In my connections with Pete, I'd had one glaring incomplete. Not long after 9/11, I'd been sharing a round robin song circle with him, in which I sang my song "Let's Be Honest" (now on my CD-EP Demolicious4), a musical rendition of my experience on a soap box in the post-tragedy healing space that spontaneously arose in NYC's Union Square. As a complex funk-rap-reggae piece – my one and only – it went from a version my band at the time could barely pull off to a voice and solo guitar version, implying all the band parts, that, at the time, I could just about deliver. Pete enthusiastically asked me to send him the song. I had nothing to send at the time and, being at a perfectionistic stage in my musical expansion, it took awhile to get anything completed that I found presentable. Of course, that misses the point and, to make a long story short, though it eventually became a featured part of my solo set and a full band-arranged extravaganza on my CD, I never sent it. So there's some musical history that never happened. Or, it happened like that.

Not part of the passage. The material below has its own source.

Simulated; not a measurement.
{"formula": "Ba2Sr(AsO4)2", "space_group": "R-3m", "property": "Seebeck coefficient against doping and temperature", "of": {"carriers": "electrons"}, "method": {"name": "Boltzmann equation at a constant relaxation time, on HSE06's bands with spin–orbit coupling, as our own script fitted them to its levels and r²SCAN's", "program": "The DFT code and BoltzTraP2 26.3.1", "known_error": "In our only tests with gaps over 1 eV in r²SCAN, on three oxides and TiCoSb, whose gaps reach 2.2 eV, it fell short of all 14 measured coefficients, typically by a third."}, "notes": ["BoltzTraP2 interpolated the bands from 74 k-points that symmetry leaves distinct, and misses further points near the edges by about 2 meV.", "Each mass is that of one parabolic band with as many electrons and the same conductivity or Seebeck coefficient.", "The values without an axis are for grains of all orientations side by side.", "While one sign of carrier conducts, the coefficient depends on how the relaxation time changes with energy, and not on its length. The second set of values has scattering in proportion to the density of states, which in doped crystals missed measurements by more, nearly always falling short, and sometimes had the wrong sign.", "The highest power factor is sought among the dopings of 10¹⁷ to 10²¹ per cm³ that give the coefficient the carriers' own sign, and leave the Fermi level within 0.5 eV of the gap.", "Doping only moves the Fermi level in the static crystal's bands, which is crude at 10²¹ per cm³. Phonon drag and polarons are left out, and whether the crystal can be so doped or so heated isn't calculated.", "The remaining notes are on the crystal's structure and ground state.", "The gap in r²SCAN is typically 20 to 30% too narrow, by our tests."], "caution": "Some of these results are doubtful; see the notes after them.", "structure": {"cell": {"a": 5.726, "c": 21.01}, "sites": [["Ba", "6c", 0, 0, 0.2045], ["Sr", "3a", 0, 0, 0], ["As", "6c", 0, 0, 0.4037], ["O", "6c", 0, 0, 0.324], ["O", "18h", 0.1615, 0.8385, 0.5695]], "relaxed_in": "r²SCAN", "starting_structure": "a calculated one, made by putting other elements into a structure from the Materials Project or the Crystallography Open Database and relaxing it with the learned potential PET-OMat"}, "values": {"net_doping_per_cm3": [1e+18, 1e+19, 1e+20, 1e+21], "seebeck_coefficient_microvolt_per_K": {"300 K": [-379, -191, -57, null], "600 K": [-469, -274, -107, null], "900 K": [-522, -326, -146, null]}, "seebeck_coefficient_with_scattering_by_density_of_states_microvolt_per_K": {"300 K": [-328, -149, -35, null], "600 K": [-419, -227, -71, null], "900 K": [-471, -275, -102, null]}, "seebeck_coefficient_by_axis_microvolt_per_K": {"a": {"300 K": [-379, -191, -57, null], "600 K": [-469, -274, -107, null], "900 K": [-522, -326, -146, null]}, "c": {"300 K": [-379, -191, -57, null], "600 K": [-469, -274, -107, null], "900 K": [-522, -325, -145, null]}}, "conductivity_over_relaxation_time_1e18_per_ohm_m_s": {"300 K": [0.067, 0.67, 6.3, null], "600 K": [0.065, 0.65, 6.2, null], "900 K": [0.063, 0.62, 6.0, null]}, "conductivity_over_relaxation_time_by_axis_1e18_per_ohm_m_s": {"a": {"300 K": [0.066, 0.66, 6.2, null], "600 K": [0.064, 0.64, 6.1, null], "900 K": [0.062, 0.62, 5.9, null]}, "c": {"300 K": [0.069, 0.69, 6.5, null], "600 K": [0.067, 0.67, 6.4, null], "900 K": [0.065, 0.64, 6.2, null]}}, "fermi_level_above_the_conduction_band_bottom_eV": {"300 K": [-0.05, 0.02, 0.18, null], "600 K": [-0.15, -0.02, 0.17, null], "900 K": [-0.28, -0.09, 0.15, null]}, "conductivity_mass_in_electron_masses": {"300 K": [0.42, 0.42, 0.45, null], "600 K": [0.43, 0.43, 0.46, null], "900 K": [0.45, 0.45, 0.47, null]}, "seebeck_mass_in_electron_masses": {"300 K": [0.41, 0.41, 0.42, null], "600 K": [0.41, 0.41, 0.42, null], "900 K": [0.42, 0.42, 0.42, null]}, "highest_power_factor_over_relaxation_time_1e10_W_per_m_K2_s": {"300 K": 2.6, "600 K": 7.3, "900 K": 13}, "doping_at_that_power_factor_per_cm3": {"300 K": 2e+19, "600 K": 6e+19, "900 K": 1e+20}, "seebeck_coefficient_at_that_power_factor_microvolt_per_K": {"300 K": -131, "600 K": -135, "900 K": -141}, "gap_of_these_bands_eV": 6.24}, "ground_state": {"method": "r²SCAN", "program": "dft", "energy_above_hull_meV_per_atom": 9, "magnetic_order": "none"}, "notes_on_the_results": {"notes": ["The bands are r²SCAN's, corrected by a fit to HSE06's own levels at 35 k-points. Near the edges the fit misses a point that is left out of it by about 2 meV, on average.", "The bands have a gap of 6.24 eV, against a gap of 5.14 eV in r²SCAN with spin–orbit coupling.", "Within 0.3 eV of their bottom, the conduction bands have minima at Γ (one valley).", "A null Seebeck coefficient at one doping is where the Fermi level would lie over 0.5 eV beyond the gap, which wasn't calculated."]}, "run_times": {"this_property": ["r²SCAN+SOC single point with band energies, 4 runs (13 atoms, 4×4×4 k-mesh): from 7 s (bands at 5 k-points) to 24 s (bands at 64 k-points) on 16 vCPUs (AMD EPYC), summing to 56 s.", "Gaussian-process model of a hybrid's correction to the bands, 3 runs: 1 to 2 s each on 4 vCPUs (Intel Xeon), summing to 4 s.", "HSE06+SOC single point with band energies, 2 runs (13 atoms, 25 k-points, light settings): 88 s (bands at 12 k-points) and 2.1 min (bands at 18 k-points) on 16 vCPUs (AMD EPYC).", "BoltzTraP2, band interpolation and Boltzmann transport (13 atoms, 14 bands, 74 irreducible k-points): 7 s on 4 vCPUs (Intel Xeon).", "BoltzTraP2, band interpolation and search for valleys (13 atoms, 14 bands, 74 irreducible k-points): 3 s on 4 vCPUs (Intel Xeon).", "Together these used 73 vCPU-minutes."]}}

At the Judson event, in singing "Let's Be Honest" – in all its glorious imperfection this time, having not performed it for years – I felt I was finally delivering to Pete... and to all the Peteness that progresses out into the world and the future via the audience of singers, activists, music lovers and small, frolicking children. Without a doubt, a fulfilling, heart-warming and hopeful experience, and the best consolation available.